Well it turns out, at least according to press reports, the big focus may be on a collection of Mario games.
If Nintendo focuses on Mario at Christmas, it will have a unique position away from the battle of the teraflops
It may sound uninspiring, but -- if true -- it's actually turning the clock back to one of Nintendo's most celebrated and successful game launches. Back in 1993, at the height of Mario's popularity, Nintendo released Super Mario All-Stars, a collection of the four Mario games released on the Nintendo Entertainment System spruced up and bundled together on one SNES cart -- it also released a version featuring Super Mario World at a later date. It was one of the earliest examples of a successful port, selling almost 11 million copies worldwide and still finding its way onto people's "best of" lists when they can't decide which Mario game to pick.
What's more, it became a system seller. It didn't just appeal to the fans of the original, it became a pack-in with the SNES itself and drove console sales.
It seems remarkable that we've not had a Mario collection like it since, and a set of Nintendo's famous 3D Mario games with some visual polish is likely to win over its core fans and a new audience, too. It is 35 years of Mario this year, and Nintendo is already lining up a series of licensing and merchandise initiatives, including the recently announced Lego Mario product that's due to arrive this Christmas.
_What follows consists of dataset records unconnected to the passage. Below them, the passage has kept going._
Simulation summary

Q: What does r2SCAN+SOC give for Nb5Mo (110) (P4/mmm) (9.2-Å-thick slab)?
A: The average DOS within approximately ±0.2 eV of the Fermi level is 1.096 states/eV per atom.

Task: estimate the r2SCAN result for AgCuTeO (100) (P4/nmm) (5.6-Å-thick slab).
Answer: WF 5.04 eV

As measured, CdS (P63mc) has an electron affinity of 4.5 eV.
Q: What does HSE06 give for CdS (11-20) (R3m) (6.2-Å-thick slab)?
A: The CBM depth below vacuum is 3.70 eV.

Task: estimate the LDA result for the (010) surface of Zr3Ti2N5 (Immm) (6.7 Å film) (remark: doubtful).
Answer: average DOS within approximately ±0.2 eV of the Fermi level 0.440 states/eV per atom

Q: What does r2SCANh give for SrSc2O4 (Fd-3m)?
A: The theoretical widest band gap in the vicinity of the Fermi level is 5.004 eV and the theoretical electronic gap between occupied and empty levels is 5.004 eV.

Q: What does PBEsol give for the (100) surface of MgTl2SiTe4 (I-42m) (12.5 Å film)?
A: The VBM depth below vacuum is 5.29 eV.

Q: What does LDA give for Ca2Mg3Ag (P63/mmc)?
A: The average DOS within approximately ±0.4 eV of the Fermi level is 0.623 states/eV per atom.

Q: What does r2SCAN give for V_H[0] (site 1 of 2) in CaH4SeO6 (C2/c) (24-atom simulation cell)?
A: The total spin moment per cell is 1 μ_B.

Q: What does r2SCAN give for Pt_Sn in SnSb2Te4 (R-3m) (1 out of 4) (remark: doubtful: the moment doesn't fit the electron count, so bands are partly filled on this k-mesh)?
A: The total spin moment per cell is 1.105 μ_B and the largest atomic spin magnetic moment is 0.253 μ_B.

Q: What does r2SCAN give for Mg_Sc in AlB2-type ScB2 (1 out of 8)?
A: The average DOS within approximately ±0.4 eV of the Fermi level is 0.255 states/eV per atom.

Q: What does r2SCAN+SOC give for V7Rh (100) (I4/mmm) (6.3-Å-thick slab) (remark: doubtful: it includes the strain energy of another functional's geometry)?
A: The surface formation energy is 2.89 J m⁻².

Q: What does HSE06 give for the (11-20) surface of AuCu3Sn2Bi2 (P3m1) (10.7 Å film) (remark: doubtful: it includes the strain energy of another functional's geometry)?
A: The surface formation energy is 0.65 J m⁻².

Q: What does PET-MAD-S 1.6+D3(BJ) (machine-learned potential) give for Al3GaP4S12Se4 (P1)?
A: The transverse elastic wave velocity in the polycrystal is 2.493 km/s and the Debye temperature from elastic constants is 288.8 K.

Q: What does r2SCAN+SOC give for Cu2SiTe3 (100) (Imm2) (8.4-Å-thick slab)?
A: The WF is 4.90 eV.

Q: What does r2SCAN+D3(BJ) give for Mg2Pd3Sn (P-3m1)?
A: The heat of formation is -0.73 eV atom⁻¹.

Task: estimate the PBEsol result for MgGa (11-20) (P-6m2) (7.9-Å-thick slab).
Answer: surface formation energy 0.73 J m⁻²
Computed values

compound  case  theory  remark  final-state contribution to the Zn 2p3/2 core-level shift relative to the substrate peak [eV]
hydroxylated wurtzite ZnO(0001), with 5.6 bridging OH per nm²  surface Zn atom (bonded to 3 O, and to O of the adsorbate; 1.4 Å below the adsorbate-free surface's top heavy atom) beside the adsorbed product of the step OH* + CF3COOH → O2CCF3* + H2O, coverage 0.92 per nm²  r2SCAN ΔSCF on r2SCAN+rVV10 geometries  its lab check passed, but had no case like this; the slab has an unscreened polarization field; the product may have lower forms  0.16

First-principles data

Within r2SCAN, monoclinic KC₃O₄N₃ [C2/m] is found to have a cell volume per atom of 12.6 Å³ per atom. As measured, KC3O4N3 (C2/m) has a volume of 12.27 Å³/atom (93 K, diffraction). the tetragonal LaPdAg₂ (001) surface [I4/mmm] was studied in r2SCAN, where its work function equals 3.60 eV. Within r2SCAN+U, tetragonal Li₂CeMnO₄ [I4̄m2] is found to have a maximum atomic magnetic moment μ_max of 4.18 Bohr magnetons, a μ_0M_s of 0.00 T and a min(E_non-FM) − E_FM of -33 meV per magnetic atom. monoclinic MgHg₂Cd₂Te₅ [C2] was studied in DD-r2SCANH with spin-orbit coupling, where its lowest direct band-to-band transition energy minus band gap in DD-r2SCANH equals 0.00 eV. orthorhombic AgTe₅ [Cmcm] was studied in r2SCAN+D4, where its energy barrier for interlayer sliding equals 7.85 meV/Å² and its sliding barrier ΔE_slide (larger value if there are two inequivalent gaps) equals 7.85 meV/Å². Ca3Pd2Ga9 [Immm] was studied in r2SCAN+rVV10, where its cell volume per atom equals 18.2 Å³ per atom. Within HSE06, rhombohedral La₂CoMn₆Rh₇O₂₄ [R3̄] is found to have a volumetric mass density of 7.11 g/cm^3 and a decomposition energy (negative if stable) of 17 meV per atom. Within r2SCAN+rVV10, Zn3BeSe4 [I-42m] is found to have a cell volume per atom of 20.9 Å³ per atom.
Calculated properties

- triclinic K1 S3 Sn1 (space group P-1): DFT-r2SCAN static dielectric constant 9.9
- 33R-silicon carbide (space group R3m), -1.5% biaxial strain parallel to (0001): DFT-PBEsol static dielectric constant 10.5 [measured: unstrained SiC (phase not stated): static permittivity = 9.72 (single crystal, infrared Lorentz oscillator parameter)]
- cubic At1 Cl1 H8 N2 (space group F-43m): DFT-r2SCAN static dielectric constant 11.3
- monoclinic Be1 Mg2 S3 (space group Cc): DFT-PBEsol static dielectric constant 7.3
- orthorhombic Al3 As3 In1 P1 (space group Pmm2), pressurized to 4 GPa: DFT-PBEsol (remark: doubtful) static dielectric constant 11.9
- monoclinic Mg2 O3 Zn1 (space group Cc), +1.2% biaxial strain parallel to (001): DFT-PBEsol static dielectric constant 7.1
- monoclinic Br6 F3 La2 Y1 (space group C2/m): r²SCAN+D3(BJ)-ATM static dielectric constant 7.9
- Au2Al2Se3Te (space group C2), at 6 GPa: DFT-PBEsol (remark: doubtful) static dielectric constant 16.5
- tetragonal K1 O4 Rb2 Tc1 (space group I-4): DFT-r2SCAN static dielectric constant 8.3
- rhombohedral Bi1 Ca2 I1 O6 (space group R3): GAM static dielectric constant 14.1
- trigonal Ba3 S2 Te1 (space group P-3m1): DFT-PBEsol static dielectric constant 14.5
- SrAl2S4 (space group I422), +1.6% biaxial strain in the (110) plane: DFT-r2SCAN static dielectric constant 9.2
- α-silicon nitride: DFT-PBEsol static dielectric constant 8.3 [measured: static permittivity = 7.68 (α, CVD, at 35 GHz, density 3.15 g/cm3)]
- monoclinic Cd1 Mg1 S1 Se4 Zn3 (space group Cm): DFT-PBEsol static dielectric constant 9.6
- monoclinic C1 Cs4 N4 Si1 (space group C2/m): DFT-PBEsol (remark: doubtful) static dielectric constant 11.3
- monoclinic ordered Mg$_{0.8}$Cd$_{0.2}$O (space group C2/m): DFT-PBEsol static dielectric constant 13.2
Simulation summary

Q: What does PET-OMat-S (machine-learned potential) give for B2 IrAl (+1.5% biaxial strain in the (111) plane)?
A: The mean atomic volume is 14.0 Å³ per atom.

Task: estimate the PBEsol result for Pd5PbAs (P4/mmm).
Answer: mean atomic volume 16.4 Å³ per atom

Q: What does PBEsol give for NaIn2Br3 (Immm) (Imm2 order)?
A: The mean atomic volume is 31.6 Å³ per atom.

Q: What does PBEsol give for PbSnTeSe (Pmm2) (-1.5% uniaxial strain along [100])?
A: The mean atomic volume is 30.0 Å³ per atom.

Task: estimate the PET-OMat-S (machine-learned potential) result for TaIr (Pm-3m).
Answer: mean atomic volume 16.6 Å³ per atom
When TaIr (Pmma) is measured, the volume is 15.47 Å³/atom (diffraction).

Q: What does PBEsol give for In$_2$AsPS$_6$ (Pmmn)?
A: The mean atomic volume is 23.2 Å³ per atom.

Task: estimate the r2SCAN+D3(BJ) result for C$_6$F$_8$O$_4$ (P-1) (-3% uniaxial strain along [100]).
Answer: mean atomic volume 11.7 Å³ per atom

Q: What does MACE-MPA-0 (machine-learned potential) give for Al$_2$GeSe (I-42d) (at 4 GPa)?
A: The mean atomic volume is 22.9 Å³ per atom.

Q: What does MACE-MPA-0 (machine-learned potential) give for EuSrTi$_2$O$_6$ (I-42m) (at 4 GPa)?
A: The mean atomic volume is 12.0 Å³ per atom.

Task: estimate the rev-vdW-DF2 result for SnPt3S8 (C2/m) (+1.2% biaxial strain in the (100) plane).
Answer: mean atomic volume 19.5 Å³ per atom

Q: What does r2SCAN+D3(BJ) give for C$_6$N$_6$O$_3$ (P2$_1$) (at 6 GPa)?
A: The mean atomic volume is 10.2 Å³ per atom.

Task: estimate the PBEsol result for chromium(II) oxide (CrO) (P-62m) (remark: not the ground state; doubtful).
Answer: mean atomic volume 9.5 Å³ per atom

Task: estimate the rVV10 result for In$_3$Se$_4$ (R-3m).
Answer: mean atomic volume 26.5 Å³ per atom

Q: What does BEEF-vdW give for Ni$_7$Co (R-3m)?
A: The mean atomic volume is 11.2 Å³ per atom.

Q: What does PET-MAD-S 1.6 (machine-learned potential) give for TaRu$_8$ (I4/mmm)?
A: The mean atomic volume is 14.1 Å³ per atom.

Task: estimate the PBEsol result for Sc$_4$P$_3$S (Cmmm) (+0.8% biaxial strain in the (100) plane).
Answer: mean atomic volume 18.1 Å³ per atom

Another Mario title due this year according to the reports is a Deluxe release of the Wii U game Super Mario 3D World. This has the potential to be another significant product. 3D World was arguably the best game on Wii U, and is the console's second best-selling game behind Mario Kart 8. It shifted just short of six million copies -- impressive on a machine with just 13.5 million owners, but when you compare that to Super Mario Odyssey's almost 17 million sales, the potential is clearly much higher on the Switch.
A lot of this depends on how Nintendo intends to treat these products, but if the company is planning to push Mario to the front of its plans this Christmas, it nicely contrasts with what its competitors are doing. PlayStation and Xbox will be going big on the power and speed of its consoles, on how great Cyberpunk and Call of Duty and Halo look and play. That's not to say they won't have family-friendly platformers of their own, but those won't be the central focus.
Last year, a fellow analyst and I discussed how fascinating it would be if Nintendo went up against Microsoft and Sony's new machines with a Switch Pro console and the Breath of the Wild sequel. That might have been exciting, but it's never been Nintendo's style to go head-to-head in such a way. If Nintendo is to focus on its mascot to drive sales this Christmas, it will give it a unique position away from the battle of the teraflops. Nintendo will be tapping into the power of brand and nostalgia, while Sony and Microsoft will be looking to set out a vision for the future.
Much of the last few months have had fans and analysts pondering what new Nintendo game could help deliver another strong Christmas for Switch. But perhaps it doesn't need a new game at all.